**Source passage:**
--- START ---

Wednesday, March 7, 2001                                                    Edition: #2006

The “2001 Nokia Brier”, the Canadian Men’s Curling Championship, wraps up SUNDAY in Ottawa. So here’s some . . .
BS REASONS WHY CURLING IS BETTER THAN SEX:
• You can score up to 10 times in one night.
• Lasts up to 2-and-a-half hours.
• When you’re finished, someone else has to clean the sheets.
• It’s OK to yell, “Hurry, hurry, hard all the way!”
• There are four positions, but you only have to be good at one of them.

BS SHOW BIZ BUZZ:    
There’s a slight chance Harrison Ford will show up in Gimli MB TODAY during a Lake Winnipeg shoot on his sub movie “K-19: The Widowmaker” . . . TONIGHT the 3rd Annual “TV Guide Awards” air on FOX, but since they were pre-recorded we already know that “Everybody Loves Raymond” and “The West Wing” take home most of the hardware (ironically Bette Midler wins ‘Actress of the Year in a New Series’ on the same night the last episode of her cancelled show airs) . . . Sit-com veteran Bob Newhart is considering a return to network TV in a show to co-star “Thong Song” singer Sisqo (what would they call it? — he’s already used up “Bob”, “Newhart”, and “Bob Newhart”) . . . Don Henley confirms that the Eagles will reunite for a tour and a new album (the ‘Guitar-Playin’ Geezers Metamusic Tour’) . . . The star of the new Brit TV series “Metrosexuality”, a drama featuring graphic lesbian sex, is Pui Fan Lee, the woman who voices ‘Po’ in the “Teletubbies” (wait’ll Jerry Falwell gets a hold of this!).

--- END ---

**Task goal:** Please list every person named under "BS SHOW BIZ BUZZ" in the curling and show biz text, in order of first mention, leaving out characters, bands and names that appear only in titles.

**Provided material:**
--- START ---

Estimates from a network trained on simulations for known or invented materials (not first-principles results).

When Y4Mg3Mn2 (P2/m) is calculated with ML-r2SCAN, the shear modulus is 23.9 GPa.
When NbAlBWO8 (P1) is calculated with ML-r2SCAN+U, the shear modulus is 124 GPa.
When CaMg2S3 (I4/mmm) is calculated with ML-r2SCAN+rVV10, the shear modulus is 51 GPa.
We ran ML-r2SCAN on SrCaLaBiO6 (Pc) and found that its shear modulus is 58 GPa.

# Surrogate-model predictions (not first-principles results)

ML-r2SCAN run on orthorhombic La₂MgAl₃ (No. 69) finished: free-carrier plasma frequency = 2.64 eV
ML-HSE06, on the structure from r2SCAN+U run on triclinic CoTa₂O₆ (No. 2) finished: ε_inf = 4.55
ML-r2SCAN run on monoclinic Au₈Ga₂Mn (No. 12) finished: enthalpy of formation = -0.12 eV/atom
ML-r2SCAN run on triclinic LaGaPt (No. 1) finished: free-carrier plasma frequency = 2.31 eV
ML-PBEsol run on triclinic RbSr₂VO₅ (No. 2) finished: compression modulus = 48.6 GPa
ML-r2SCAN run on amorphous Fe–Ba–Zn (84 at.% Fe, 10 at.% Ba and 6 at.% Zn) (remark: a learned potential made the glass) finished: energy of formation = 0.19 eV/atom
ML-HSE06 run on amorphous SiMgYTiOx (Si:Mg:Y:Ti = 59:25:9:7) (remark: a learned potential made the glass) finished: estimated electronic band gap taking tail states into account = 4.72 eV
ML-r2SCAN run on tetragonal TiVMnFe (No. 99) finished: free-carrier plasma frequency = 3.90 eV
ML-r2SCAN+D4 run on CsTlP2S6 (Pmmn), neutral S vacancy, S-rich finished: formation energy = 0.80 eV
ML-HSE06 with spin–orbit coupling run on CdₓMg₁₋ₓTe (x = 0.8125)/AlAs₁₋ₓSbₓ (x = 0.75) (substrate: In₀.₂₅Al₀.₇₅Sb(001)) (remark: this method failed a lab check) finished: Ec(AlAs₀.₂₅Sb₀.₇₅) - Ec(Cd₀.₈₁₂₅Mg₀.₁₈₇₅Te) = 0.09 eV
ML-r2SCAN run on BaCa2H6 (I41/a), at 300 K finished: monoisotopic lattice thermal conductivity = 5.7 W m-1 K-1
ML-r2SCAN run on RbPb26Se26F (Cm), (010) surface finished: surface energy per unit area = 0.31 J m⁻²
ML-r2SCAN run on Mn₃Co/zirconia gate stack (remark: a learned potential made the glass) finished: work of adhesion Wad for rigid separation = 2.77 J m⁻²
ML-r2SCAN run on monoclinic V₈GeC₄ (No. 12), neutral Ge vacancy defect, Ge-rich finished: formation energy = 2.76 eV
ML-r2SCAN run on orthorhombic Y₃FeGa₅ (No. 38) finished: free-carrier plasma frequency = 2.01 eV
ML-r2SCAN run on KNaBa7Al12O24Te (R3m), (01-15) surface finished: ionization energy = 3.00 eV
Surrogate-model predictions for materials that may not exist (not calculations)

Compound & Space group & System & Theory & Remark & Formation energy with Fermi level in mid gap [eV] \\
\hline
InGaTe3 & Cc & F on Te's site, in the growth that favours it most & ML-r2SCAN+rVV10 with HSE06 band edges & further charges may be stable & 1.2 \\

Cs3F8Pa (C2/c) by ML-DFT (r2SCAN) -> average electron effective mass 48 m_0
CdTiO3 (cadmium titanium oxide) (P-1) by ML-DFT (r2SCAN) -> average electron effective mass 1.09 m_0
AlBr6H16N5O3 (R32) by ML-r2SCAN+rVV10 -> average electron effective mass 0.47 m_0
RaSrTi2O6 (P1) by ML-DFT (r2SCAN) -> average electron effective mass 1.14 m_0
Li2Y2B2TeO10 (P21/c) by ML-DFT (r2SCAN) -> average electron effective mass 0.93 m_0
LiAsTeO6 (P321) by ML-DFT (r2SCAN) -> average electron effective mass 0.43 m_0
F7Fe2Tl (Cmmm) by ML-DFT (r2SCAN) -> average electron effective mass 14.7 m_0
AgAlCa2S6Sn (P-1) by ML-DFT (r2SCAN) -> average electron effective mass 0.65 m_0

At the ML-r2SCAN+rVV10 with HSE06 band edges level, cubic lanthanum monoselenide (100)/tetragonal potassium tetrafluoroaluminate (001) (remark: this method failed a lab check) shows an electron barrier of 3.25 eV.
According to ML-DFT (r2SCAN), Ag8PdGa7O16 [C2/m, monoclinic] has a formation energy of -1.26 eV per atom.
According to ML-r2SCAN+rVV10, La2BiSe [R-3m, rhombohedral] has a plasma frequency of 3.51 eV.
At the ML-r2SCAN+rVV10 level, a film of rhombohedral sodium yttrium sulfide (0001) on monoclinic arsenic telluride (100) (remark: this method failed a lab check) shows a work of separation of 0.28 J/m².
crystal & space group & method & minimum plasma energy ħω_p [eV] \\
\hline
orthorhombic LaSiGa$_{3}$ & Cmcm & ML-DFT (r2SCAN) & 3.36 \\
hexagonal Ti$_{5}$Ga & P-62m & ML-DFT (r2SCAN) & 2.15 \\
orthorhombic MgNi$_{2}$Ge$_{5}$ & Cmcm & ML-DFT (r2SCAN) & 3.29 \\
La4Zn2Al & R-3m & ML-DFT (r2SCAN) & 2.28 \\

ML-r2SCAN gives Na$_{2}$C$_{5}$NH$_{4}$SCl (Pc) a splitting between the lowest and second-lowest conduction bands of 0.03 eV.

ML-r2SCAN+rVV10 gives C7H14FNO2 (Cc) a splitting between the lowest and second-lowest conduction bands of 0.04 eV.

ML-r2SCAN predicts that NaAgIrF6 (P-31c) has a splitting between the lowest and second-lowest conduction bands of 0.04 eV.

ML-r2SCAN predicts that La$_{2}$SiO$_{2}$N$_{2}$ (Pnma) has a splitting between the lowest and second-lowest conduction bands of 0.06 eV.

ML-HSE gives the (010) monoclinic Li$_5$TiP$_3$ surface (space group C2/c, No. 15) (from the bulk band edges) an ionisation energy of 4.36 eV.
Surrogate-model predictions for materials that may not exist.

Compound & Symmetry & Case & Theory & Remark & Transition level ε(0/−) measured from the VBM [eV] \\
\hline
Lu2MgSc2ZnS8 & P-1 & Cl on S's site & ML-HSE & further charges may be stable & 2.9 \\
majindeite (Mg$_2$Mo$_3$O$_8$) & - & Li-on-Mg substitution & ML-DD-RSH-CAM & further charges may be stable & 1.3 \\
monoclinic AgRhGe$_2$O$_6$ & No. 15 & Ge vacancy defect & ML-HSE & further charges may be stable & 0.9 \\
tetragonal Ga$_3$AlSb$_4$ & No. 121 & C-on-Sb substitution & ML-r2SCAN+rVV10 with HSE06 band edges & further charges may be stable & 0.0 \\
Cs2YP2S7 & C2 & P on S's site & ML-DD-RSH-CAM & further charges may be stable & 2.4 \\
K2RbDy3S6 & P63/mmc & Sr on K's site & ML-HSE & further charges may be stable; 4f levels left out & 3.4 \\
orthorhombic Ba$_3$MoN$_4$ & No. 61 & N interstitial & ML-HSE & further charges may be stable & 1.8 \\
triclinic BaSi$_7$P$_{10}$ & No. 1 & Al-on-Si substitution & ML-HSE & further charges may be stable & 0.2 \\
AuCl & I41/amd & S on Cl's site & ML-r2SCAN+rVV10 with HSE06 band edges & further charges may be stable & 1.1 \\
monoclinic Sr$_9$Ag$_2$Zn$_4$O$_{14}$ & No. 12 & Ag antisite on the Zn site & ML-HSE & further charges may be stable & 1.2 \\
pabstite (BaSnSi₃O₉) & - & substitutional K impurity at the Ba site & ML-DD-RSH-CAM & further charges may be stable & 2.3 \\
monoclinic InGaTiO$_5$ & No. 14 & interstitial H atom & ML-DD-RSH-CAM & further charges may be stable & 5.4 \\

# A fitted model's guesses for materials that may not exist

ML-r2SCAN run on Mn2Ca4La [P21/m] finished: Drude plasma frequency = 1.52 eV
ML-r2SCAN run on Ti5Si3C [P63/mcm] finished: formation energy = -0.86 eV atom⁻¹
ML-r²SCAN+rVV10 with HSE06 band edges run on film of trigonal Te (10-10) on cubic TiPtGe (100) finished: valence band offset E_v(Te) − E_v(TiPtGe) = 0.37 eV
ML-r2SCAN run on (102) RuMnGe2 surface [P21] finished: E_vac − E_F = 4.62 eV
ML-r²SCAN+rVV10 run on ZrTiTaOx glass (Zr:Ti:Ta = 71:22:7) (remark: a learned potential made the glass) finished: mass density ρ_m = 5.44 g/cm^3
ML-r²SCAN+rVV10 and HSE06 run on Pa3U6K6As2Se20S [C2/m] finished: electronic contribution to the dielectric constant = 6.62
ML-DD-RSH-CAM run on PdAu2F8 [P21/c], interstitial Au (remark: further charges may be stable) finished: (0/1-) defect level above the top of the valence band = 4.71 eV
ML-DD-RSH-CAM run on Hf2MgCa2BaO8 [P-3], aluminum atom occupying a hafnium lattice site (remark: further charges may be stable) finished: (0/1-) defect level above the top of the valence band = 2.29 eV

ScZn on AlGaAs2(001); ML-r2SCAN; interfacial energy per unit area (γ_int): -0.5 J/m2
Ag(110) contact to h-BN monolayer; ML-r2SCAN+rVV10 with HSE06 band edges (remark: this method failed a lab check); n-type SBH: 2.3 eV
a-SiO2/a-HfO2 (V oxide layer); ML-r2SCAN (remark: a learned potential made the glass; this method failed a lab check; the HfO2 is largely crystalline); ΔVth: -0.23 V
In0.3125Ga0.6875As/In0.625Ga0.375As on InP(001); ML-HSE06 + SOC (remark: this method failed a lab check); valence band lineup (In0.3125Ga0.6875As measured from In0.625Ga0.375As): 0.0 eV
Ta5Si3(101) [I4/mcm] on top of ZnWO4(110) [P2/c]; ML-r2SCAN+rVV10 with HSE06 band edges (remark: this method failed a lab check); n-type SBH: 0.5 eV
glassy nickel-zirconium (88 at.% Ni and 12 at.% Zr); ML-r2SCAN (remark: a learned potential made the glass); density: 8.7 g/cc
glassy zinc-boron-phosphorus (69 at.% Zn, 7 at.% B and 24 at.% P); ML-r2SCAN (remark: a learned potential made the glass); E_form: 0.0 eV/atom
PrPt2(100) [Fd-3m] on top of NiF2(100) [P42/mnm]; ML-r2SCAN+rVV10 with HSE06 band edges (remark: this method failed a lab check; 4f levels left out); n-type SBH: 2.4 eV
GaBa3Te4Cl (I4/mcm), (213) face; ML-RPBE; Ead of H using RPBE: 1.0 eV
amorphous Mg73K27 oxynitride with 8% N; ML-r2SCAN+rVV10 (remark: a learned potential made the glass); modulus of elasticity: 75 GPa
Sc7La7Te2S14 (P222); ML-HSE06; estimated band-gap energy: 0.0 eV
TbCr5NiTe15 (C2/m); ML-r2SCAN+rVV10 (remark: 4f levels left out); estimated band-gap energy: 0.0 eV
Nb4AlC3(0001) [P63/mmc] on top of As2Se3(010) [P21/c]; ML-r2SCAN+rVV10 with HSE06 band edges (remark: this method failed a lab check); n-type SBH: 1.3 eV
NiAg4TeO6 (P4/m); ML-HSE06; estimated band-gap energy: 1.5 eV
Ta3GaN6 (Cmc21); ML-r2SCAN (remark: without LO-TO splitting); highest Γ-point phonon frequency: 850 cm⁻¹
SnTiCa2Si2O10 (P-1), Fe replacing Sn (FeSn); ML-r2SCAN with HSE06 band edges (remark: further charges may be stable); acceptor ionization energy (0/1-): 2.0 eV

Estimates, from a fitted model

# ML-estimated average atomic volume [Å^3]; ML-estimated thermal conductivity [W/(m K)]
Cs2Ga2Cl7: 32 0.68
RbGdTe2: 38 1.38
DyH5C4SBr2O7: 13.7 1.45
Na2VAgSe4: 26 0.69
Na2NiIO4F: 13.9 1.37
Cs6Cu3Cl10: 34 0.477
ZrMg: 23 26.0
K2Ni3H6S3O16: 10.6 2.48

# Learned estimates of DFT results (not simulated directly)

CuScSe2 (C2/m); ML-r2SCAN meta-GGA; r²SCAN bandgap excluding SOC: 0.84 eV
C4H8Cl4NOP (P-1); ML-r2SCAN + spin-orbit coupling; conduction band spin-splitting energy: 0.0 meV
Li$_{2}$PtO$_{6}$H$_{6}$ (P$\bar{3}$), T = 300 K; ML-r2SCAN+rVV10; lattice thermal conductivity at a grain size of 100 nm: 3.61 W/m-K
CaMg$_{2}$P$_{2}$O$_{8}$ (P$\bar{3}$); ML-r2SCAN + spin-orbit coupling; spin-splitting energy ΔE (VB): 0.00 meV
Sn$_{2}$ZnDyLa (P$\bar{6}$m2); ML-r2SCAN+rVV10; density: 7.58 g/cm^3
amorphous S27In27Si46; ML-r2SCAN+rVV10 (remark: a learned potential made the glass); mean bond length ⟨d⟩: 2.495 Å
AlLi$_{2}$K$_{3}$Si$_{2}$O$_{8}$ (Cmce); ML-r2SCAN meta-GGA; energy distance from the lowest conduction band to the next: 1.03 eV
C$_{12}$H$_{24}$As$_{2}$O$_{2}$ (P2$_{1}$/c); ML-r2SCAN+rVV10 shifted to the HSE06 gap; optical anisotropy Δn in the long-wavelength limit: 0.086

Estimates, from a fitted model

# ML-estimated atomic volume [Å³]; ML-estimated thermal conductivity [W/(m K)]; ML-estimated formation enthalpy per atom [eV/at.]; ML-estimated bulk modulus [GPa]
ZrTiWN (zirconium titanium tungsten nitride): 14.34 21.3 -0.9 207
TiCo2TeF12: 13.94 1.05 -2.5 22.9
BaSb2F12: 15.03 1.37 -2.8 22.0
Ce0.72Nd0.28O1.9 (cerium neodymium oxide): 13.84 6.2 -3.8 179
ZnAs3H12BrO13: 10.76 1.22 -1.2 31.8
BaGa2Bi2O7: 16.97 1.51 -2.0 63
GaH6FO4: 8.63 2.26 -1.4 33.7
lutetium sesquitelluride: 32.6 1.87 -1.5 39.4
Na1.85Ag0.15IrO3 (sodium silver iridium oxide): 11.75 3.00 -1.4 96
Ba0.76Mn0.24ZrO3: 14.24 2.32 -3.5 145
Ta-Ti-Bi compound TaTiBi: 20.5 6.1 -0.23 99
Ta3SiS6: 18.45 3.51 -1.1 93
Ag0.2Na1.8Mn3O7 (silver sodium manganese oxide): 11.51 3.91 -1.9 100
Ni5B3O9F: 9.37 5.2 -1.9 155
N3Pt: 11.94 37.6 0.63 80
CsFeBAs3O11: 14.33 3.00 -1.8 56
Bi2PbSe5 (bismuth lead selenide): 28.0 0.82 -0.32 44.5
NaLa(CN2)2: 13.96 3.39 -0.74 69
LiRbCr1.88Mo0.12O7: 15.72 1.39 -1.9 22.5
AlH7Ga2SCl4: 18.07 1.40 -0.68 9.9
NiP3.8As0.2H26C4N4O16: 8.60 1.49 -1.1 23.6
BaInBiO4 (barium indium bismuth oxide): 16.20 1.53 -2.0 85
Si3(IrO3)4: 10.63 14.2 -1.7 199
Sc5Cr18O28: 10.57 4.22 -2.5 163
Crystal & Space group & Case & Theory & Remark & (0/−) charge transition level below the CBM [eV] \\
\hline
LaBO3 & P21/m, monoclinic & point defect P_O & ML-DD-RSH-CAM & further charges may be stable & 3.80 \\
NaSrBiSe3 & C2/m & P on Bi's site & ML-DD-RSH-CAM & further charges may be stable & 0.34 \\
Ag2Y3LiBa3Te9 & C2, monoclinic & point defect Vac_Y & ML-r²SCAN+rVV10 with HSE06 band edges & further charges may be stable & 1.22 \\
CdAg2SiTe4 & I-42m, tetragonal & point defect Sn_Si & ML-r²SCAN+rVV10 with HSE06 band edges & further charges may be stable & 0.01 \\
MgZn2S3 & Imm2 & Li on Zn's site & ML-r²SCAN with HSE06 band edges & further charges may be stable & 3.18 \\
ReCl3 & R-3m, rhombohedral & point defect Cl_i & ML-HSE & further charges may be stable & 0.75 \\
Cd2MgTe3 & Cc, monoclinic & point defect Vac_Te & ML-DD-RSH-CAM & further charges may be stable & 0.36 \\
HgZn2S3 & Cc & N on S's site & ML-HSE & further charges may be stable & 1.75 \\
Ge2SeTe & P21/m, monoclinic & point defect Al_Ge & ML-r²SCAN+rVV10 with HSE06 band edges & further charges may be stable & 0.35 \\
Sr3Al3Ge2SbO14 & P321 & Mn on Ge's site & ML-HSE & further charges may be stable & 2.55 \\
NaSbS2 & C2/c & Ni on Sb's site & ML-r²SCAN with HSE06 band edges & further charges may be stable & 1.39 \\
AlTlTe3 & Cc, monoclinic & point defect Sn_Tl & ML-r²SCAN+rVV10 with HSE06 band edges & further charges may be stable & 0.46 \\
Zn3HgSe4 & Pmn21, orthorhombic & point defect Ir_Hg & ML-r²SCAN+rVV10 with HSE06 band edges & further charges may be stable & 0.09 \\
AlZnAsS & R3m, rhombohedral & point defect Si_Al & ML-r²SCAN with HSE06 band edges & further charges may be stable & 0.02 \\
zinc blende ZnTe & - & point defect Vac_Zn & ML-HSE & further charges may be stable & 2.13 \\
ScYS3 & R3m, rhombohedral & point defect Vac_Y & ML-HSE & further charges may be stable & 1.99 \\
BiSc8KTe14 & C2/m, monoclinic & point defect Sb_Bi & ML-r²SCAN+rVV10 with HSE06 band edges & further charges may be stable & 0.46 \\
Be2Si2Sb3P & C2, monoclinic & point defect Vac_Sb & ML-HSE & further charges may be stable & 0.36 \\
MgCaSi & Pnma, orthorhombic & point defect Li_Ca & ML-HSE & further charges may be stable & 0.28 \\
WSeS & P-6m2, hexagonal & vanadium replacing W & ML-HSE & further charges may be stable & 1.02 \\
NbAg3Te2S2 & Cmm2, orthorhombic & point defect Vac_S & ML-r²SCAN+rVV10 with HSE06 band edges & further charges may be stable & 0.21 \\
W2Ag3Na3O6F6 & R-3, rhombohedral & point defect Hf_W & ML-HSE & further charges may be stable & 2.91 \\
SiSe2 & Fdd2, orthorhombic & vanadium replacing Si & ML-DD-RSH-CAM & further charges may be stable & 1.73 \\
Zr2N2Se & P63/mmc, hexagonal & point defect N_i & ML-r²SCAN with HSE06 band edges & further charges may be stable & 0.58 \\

--- END ---

**Solution:**
- Harrison Ford
- Bette Midler
- Bob Newhart
- Sisqo
- Don Henley
- Pui Fan Lee
- Jerry Falwell